Hacker Newsnew | past | comments | ask | show | jobs | submitlogin
Better Python Scraping - Installing lxml and Beautiful Soup (wesleyzhao.com)
36 points by wesleyzhao on June 28, 2011 | hide | past | favorite | 38 comments


Ive scraped dozens of sites beautiful.soup is great, but if you want the job done as quickly and cleanly as possible, PyQuery is thr best.

Its the same as jquery, but in Python.

Working with beatiful soup quickly becomes.long.and messy and tedious

With pyquery, you get what you want with just a couple of CSS 3 selectors simplw and nice

wow android 2.2 is terrible for inputting text


Offtopic: Inputting text with Swype on Android is a breeze once you get used to it.


Hm interesting thought. Any good tutorials/sites I can use to get going on this? Or is it so simple I won't even need that. I find myself scraping a lot, so finding the best lib for that is a priority.


Just tried this out last week. The docs are pretty sparse, but it seems to mirror the jQuery interface fairly closely so if you're familiar with one, you'll have a fair idea of the other: http://packages.python.org/pyquery/api.html

That's the key advantage as I see it. If I'm scraping something it's often in a hurry and I just want it done. Not having to internalise a new API is a significant win in that respect.


I second that, PyQuery is excellent. I've even used it for manipulating an RSS feed: http://pastebin.com/QnF0Li3m


I'm learning python on the fly, but I tend to ask a lot of question on freenode's #python. Installing lxml wasn't so bad. I just did "pip install lxml" (easy_install lxml should work too) on my Debian VPS and home server. Seemed to work for me.

I am sticking with lxml only for my scraping and html5lib to do my richtext parsing.


Glad to hear it was so easy for you! For some reason, before I found a great tutorial, I kept running into errors on my installations. First it was because I didn't even have setuptools installed, then I didn't have some other dev dependencies, then I just got plain stuck. But after I got it up and running it was smooth sailing RE scraping!

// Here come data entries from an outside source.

Relaxed structures: Ag2Ti3TeP6O24

One point defect at a time was put into Ag2Ti3TeP6O24: P vacancy (site 2 of 2); Ti interstitial. The perfect cell has 36 atoms. Its lattice was held, and the atoms relaxed.

Ag2Ti3TeP6O24 (R3), relaxed in PBEsol:
{"group": "R3", "cell": {"a": 8.611, "c": 22.18}, "sites": [["Ag", "3a", 0, 0, 0.5027], ["Ag", "3a", 0, 0, 0.9983], ["O", "9b", 0.0133, 0.1896, 0.5925], ["O", "9b", 0.0136, 0.8323, 0.4133], ["O", "9b", 0.0536, 0.2025, 0.9093], ["O", "9b", 0.0562, 0.226, 0.1958], ["O", "9b", 0.1553, 0.4738, 0.9743], ["O", "9b", 0.1666, 0.6928, 0.359], ["O", "9b", 0.1706, 0.7054, 0.473], ["O", "9b", 0.1714, 0.7248, 0.7482], ["P", "9b", 0.0415, 0.3735, 0.9188], ["P", "9b", 0.0596, 0.6809, 0.4154], ["Te", "3a", 0, 0, 0.1456], ["Ti", "3a", 0, 0, 0.3556], ["Ti", "3a", 0, 0, 0.6448], ["Ti", "3a", 0, 0, 0.8539]]}

A neutral P vacancy (site 2 of 2) in Ag2Ti3TeP6O24 (R3), 36-atom cell, spin-polarized, relaxed in PBEsol:
35
Lattice="8.6113 0 0 -4.3056 7.4576 0 -4.3056 -2.4859 7.3933" pbc="T T T"
Ti 4.531 2.396 0.441
O 1.545 5.281 0.504
O -0.933 6.44 0.56
O -0.907 3.632 0.772
O 1.399 -0.103 1.75
O 3.307 3.865 1.682
O 3.251 6.447 1.709
P 2.406 5.067 1.785
P 2.998 -0.312 1.867
O -0.696 1.447 1.939
O 3.631 1.118 1.972
P -1.351 2.909 2.028
O -2.904 2.806 2.122
O 1.543 5.102 3.022
O -0.981 6.371 3.144
Te -0.149 -0.014 3.188
O -0.879 3.552 3.328
Ag 4.127 2.366 3.734
O 0.899 1.428 4.016
O -1.799 0.471 4.244
Ti -0.08 4.996 4.243
O -3.938 6.047 4.157
O -3.931 3.419 5.335
O 1.041 3.549 5.295
O -3.182 -1.343 5.406
O 2.895 1.804 5.408
P 1.336 2.068 5.38
P -2.368 -0.062 5.638
O -1.094 4.986 5.673
O -3.342 1.013 6.093
O 0.775 1.426 6.633
O -1.292 -0.353 6.655
Ti -4.26 2.525 6.871
Ag -4.149 -2.438 7.261
O 1.283 -1.211 7.326
Si -1.336 6.476 0.585
Si 2.982 1.716 0.663
Si 3.086 10.933 0.671
Si -1.466 11.014 0.71
Co -0.606 13.179 0.732
Co -0.593 17.106 0.742
Co 4.016 17.264 0.721
Co 4.055 13.082 0.756
Si 3.081 15.164 0.82
Si 1.692 13.062 0.906
Si -1.637 15.138 0.925
Si 1.684 17.248 0.906
Si 1.688 8.6 0.998
Si 1.69 4.043 1.128
Si 6.053 4.155 1.085
Co 0.833 6.434 1.306
Co 5.19 6.435 1.349
Si 6.054 8.641 1.275
Co 0.816 10.894 1.315
Co 5.2 1.917 1.366
Co 0.803 1.946 1.489
Co 0.853 15.151 1.524
Si -2.711 17.23 1.525
Co 5.17 10.843 1.577
Si -2.705 12.961 1.594
Co -3.662 15.147 1.78
N -0.018 4.941 19.437
N -0.019 -0.039 19.543
N 2.909 -0.026 19.532
N 5.828 0.007 19.532
N 7.292 2.448 19.5
N 1.429 2.474 19.473
N 4.379 2.505 19.486
N 2.913 4.954 19.464
N 5.825 4.983 19.461
N -1.473 7.415 19.494
N 1.437 7.44 19.463
N 4.38 7.473 19.518
N 0.001 9.927 19.483
N 2.921 9.933 19.542
N -2.922 9.959 19.544
N -1.463 12.439 19.6
N 1.44 12.474 19.552
N 4.381 12.469 19.633
N -2.93 14.991 19.624
N 0.008 15.025 19.561
N 2.909 14.967 19.618
Ta -1.467 4.138 20.834
Ta 2.89 1.722 20.862
Ta 2.886 6.648 20.875
Ta -1.422 9.074 20.869
Ta 4.372 -0.806 21.004
Ta 7.263 -0.847 20.96
Ta 0.023 1.628 21.005
Ta 5.803 1.726 21.044
Ta 1.437 4.118 21.017
Ta 4.364 4.226 20.956
Ta 0.008 6.552 20.969
Ta 5.821 6.644 21.05
Ta 1.441 9.048 21.025
Ta 4.381 9.159 21.033
Ta 0.008 11.543 21.02
Ta 2.894 11.606 20.99
Ta -1.439 14.159 20.99
Ta 1.46 -0.855 21.132
Ta 1.414 14.095 21.057
Ta -2.907 11.592 21.153
Ta 4.412 14.145 21.185
Co -1.404 5.436 2.614
Co 2.989 5.399 2.644
Co 7.334 0.995 2.73
Si 3.881 3.239 2.728
Si -0.537 3.277 2.73
Si -0.495 7.729 2.708
Si 3.854 7.706 2.717
Co 2.944 9.841 2.704
Co -1.389 9.891 2.745
Co 3.018 1.012 2.818
Si -0.471 12.104 2.867
Si 3.82 12.081 2.91
Co 2.934 14.162 2.881
Si -0.489 16.392 2.942
Co -1.39 14.21 2.98
Si 3.792 16.44 2.962
Si 0.845 5.484 3.456
Si 5.236 5.48 3.472
Si 0.837 9.896 3.529
Si 0.824 1.08 3.632
Si 5.238 1.055 3.578
Co 1.733 3.221 3.596
Co 6.107 3.216 3.573
Co 1.721 7.647 3.578
Co 6.117 7.648 3.574
Si 5.226 9.879 3.624
Si 0.843 14.225 3.708
Co -2.655 12.008 3.785
Co 1.704 12.002 3.778
Si -3.561 14.234 3.817
Co -2.66 16.373 3.822
Co 1.706 16.354 3.798
Co -0.48 4.169 4.83
Co 3.927 4.162 4.834
Si -1.341 6.314 4.872
Si 3.036 6.308 4.861
Co 3.907 8.547 4.887
Co -0.482 8.562 4.88
Co 3.918 -0.218 5.036
Co 8.274 -0.216 5.035
Si 3.031 1.918 4.971
Si 7.405 1.92 4.962
Si -1.335 10.686 5.046
Si 3.025 10.672 5.033
Co -0.478 12.916 5.081
Co 3.888 12.905 5.077
Si 3.012 15.057 5.136
Si -1.35 15.068 5.155
Si 1.647 4.127 5.682
Si 6.061 4.109 5.696
Co 0.777 6.362 5.731
Co 5.185 6.368 5.731
Si 1.655 8.5 5.739
Co 0.773 1.978 5.82
Co 5.196 1.962 5.818
Si 6.063 8.497 5.767
Si 1.635 -0.256 5.894
Co 0.778 10.72 5.911
Co 5.166 10.729 5.917
Si -2.722 12.867 5.943
Si 1.656 12.855 5.933
Si 1.66 17.246 5.895
Co -3.616 15.132 6
Co 0.786 15.105 5.997
Si 3.864 3.293 7.037
Co -1.394 5.424 6.996
Co 2.973 5.434 6.971
Co 2.962 1.071 7.128
Co 7.362 1.07 7.129
Si 3.868 7.662 7.102
Co 2.961 9.781 7.142
Si -0.536 3.301 7.155
Si -0.539 7.638 7.165
Co -1.399 9.776 7.175
Si -0.53 12.028 7.317
Si 3.841 12.027 7.325
Co -1.433 14.198 7.29
Co 2.954 14.191 7.264
Si -0.532 16.45 7.284
Si 3.838 16.47 7.357
Si 5.272 5.494 7.829
Co 1.7 3.281 7.89
Si 0.793 5.46 7.864
Co 1.678 7.596 7.935
Si 5.243 1.144 7.988
Si 0.777 1.169 8.025
Co 6.142 3.23 7.982
Co 6.125 7.568 8.024
Si 0.82 9.801 8.026
Si 5.241 9.828 8.016
Si 0.835 14.25 8.136
Si -3.597 14.296 8.111
Co -2.695 16.462 8.146
Co 1.706 11.942 8.159
Co -2.664 11.966 8.175
Co 1.735 16.405 8.179
Co 3.97 4.211 9.058
Si 3.024 6.296 9.216
Co 3.912 8.519 9.247
Co 3.899 -0.099 9.337
Si 3.016 2.034 9.308
Co -0.527 4.221 9.338
Co -0.481 8.455 9.398
Co -0.494 12.949 9.465
Co 3.852 12.974 9.484
Co 8.248 -0.065 9.551
Si -1.33 10.597 9.631
Si 3.018 10.596 9.648
Si -1.353 15.232 9.589
Si 2.995 15.134 9.844
Si 7.379 2.112 9.922
Si 1.953 4.24 9.931
Si -1.374 6.311 9.874
Si 5.997 4.269 10.021
Co 5.042 2.163 10.123
Co 0.911 2.251 10.147
Co 0.923 6.221 10.069
Co 5.023 6.334 10.077
Si 1.782 8.322 10.09
Si 5.986 -0.051 10.207
Si 1.735 0.059 10.173
Si 5.997 8.396 10.155
Si 1.622 12.799 10.248
Co 0.827 10.515 10.289
Co 5.212 10.606 10.28
As -2.746 12.93 10.285
Co 0.743 15.199 10.312
Co -3.525 15.285 10.329
Ta 4.343 4.152 12.107
Ta 2.898 6.638 12.13
Ta 2.903 1.592 12.156
Ta 7.323 4.057 12.235
Ta 4.343 9.149 12.241
Ta -1.442 9.254 12.223
Ta -0.019 1.521 12.275
Ta 5.849 1.591 12.327
Ta 1.404 4.142 12.3
Ta -0.033 6.674 12.271
Ta 5.875 6.654 12.293
Ta 2.932 11.644 12.255
Ta 0.012 11.749 12.322
Ta 4.35 14.086 12.348
Ta -1.452 14.17 12.253
Ta 2.931 16.571 12.284
Ta -0.009 16.679 12.284
Ta 1.464 9.234 12.395
Ta 1.484 14.173 12.419
Ta -2.967 16.594 12.442
Ta -2.942 11.665 12.478
N 1.445 2.423 13.698
N 4.364 2.455 13.672
N 5.83 4.949 13.67
N -0.033 4.998 13.728
N 2.909 4.975 13.659
N -1.47 7.519 13.732
N 1.45 7.481 13.721
N 4.378 7.475 13.708
N -0.013 -0.09 13.827
N 2.906 -0.053 13.768
N 5.83 -0.081 13.772
N 7.307 2.448 13.751
N -0.02 10.023 13.777
N 2.931 9.991 13.781
N 5.829 9.966 13.773
N -1.463 12.507 13.828
N 1.454 12.472 13.817
N -2.931 14.936 13.82
N -0.016 14.992 13.783
N 2.933 14.958 13.844
N 4.379 12.465 13.865
Ta 2.91 1.625 15.143
Ta 1.446 4.128 15.139
Ta 4.368 4.128 15.105
Ta 7.289 4.128 15.142
Ta 2.913 6.636 15.123
Ta -0.011 1.617 15.184
Ta 5.828 1.619 15.179
Ta -0.012 6.646 15.156
Ta 5.83 6.636 15.152
Ta -1.47 9.147 15.181
Ta 1.453 9.143 15.205
Ta 4.375 9.136 15.188
Ta 2.916 11.645 15.236
Ta -0.008 11.653 15.234
Ta -1.466 14.149 15.24
Ta -0.011 16.65 15.209
Ta 2.911 16.642 15.228
Ta -2.926 11.644 15.274
Ta 1.454 14.144 15.26
Ta 4.377 14.138 15.273
Ta -2.929 16.639 15.251
N 1.449 2.461 16.603
N 4.369 2.466 16.594
N 7.29 2.454 16.613
N -0.01 4.961 16.588
N 2.91 4.962 16.573
N 5.824 4.964 16.581
N -1.475 7.464 16.608
N 1.453 7.463 16.604
N 4.372 7.466 16.606
N -0.007 9.971 16.647
N -0.011 -0.051 16.67
N 2.912 -0.043 16.652
N 5.831 -0.043 16.655
N 2.919 9.97 16.657
N 5.831 9.967 16.663
N -1.468 12.48 16.701
N 1.456 12.475 16.691
N 4.375 12.476 16.717
N -2.93 14.974 16.713
N -0.011 14.984 16.688
N 2.917 14.975 16.707
Ta 2.909 1.633 18.045
Ta -1.478 4.128 18.021
Ta 1.448 4.131 18.042
Ta 4.369 4.138 18.03
Ta -0.012 6.622 18.044
Ta 2.912 6.627 18.03
Ta -0.015 1.624 18.077
Ta 5.828 1.634 18.078
Ta 5.827 6.631 18.061
Ta -1.471 9.125 18.066
Ta 1.456 9.128 18.086
Ta 4.377 9.133 18.1
Ta -0.006 11.635 18.121
Ta 2.917 11.635 18.132
Ta 1.453 14.147 18.147
Ta -2.933 16.652 18.146
Ta -0.01 16.664 18.11
Ta 2.909 16.652 18.119
Ta -2.929 11.639 18.167
Ta -1.466 14.146 18.15
Ta 4.376 14.143 18.19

Installing development headers is an essential sysadmin skill. Any failed python extension install should make it clear which headers are missing, and you will want to search for the matching package, usually suffixed with "-devel" (at least on Debian and RedHat systems). So if you see an issue with libjpeg, you will look for libjpeg-devel, zlib -> zlib-devel, etc.


I much prefer Scrapy (http://scrapy.org/). BeautifulSoup is pretty outdated.


I concur, but technically Scrapy is an entire web scraping/crawling framework for writing crawlers, not just XML/HTML parsing like BeautifulSoup or lxml. You don't even have to use Scrapy's built in processor, you can use BeautifulSoup (or whatever else) if you want. What Scrapy gets you is all the logic for crawling of the web pages (requesting pages, reacting to html errors, etc.). You basically just tell it what urls to parse, what to parse from the pages, and what to do with the parsed data. It handles all the rest. I used it Scrapy just recently on an online movie site (shameless plug: www.qwink.com).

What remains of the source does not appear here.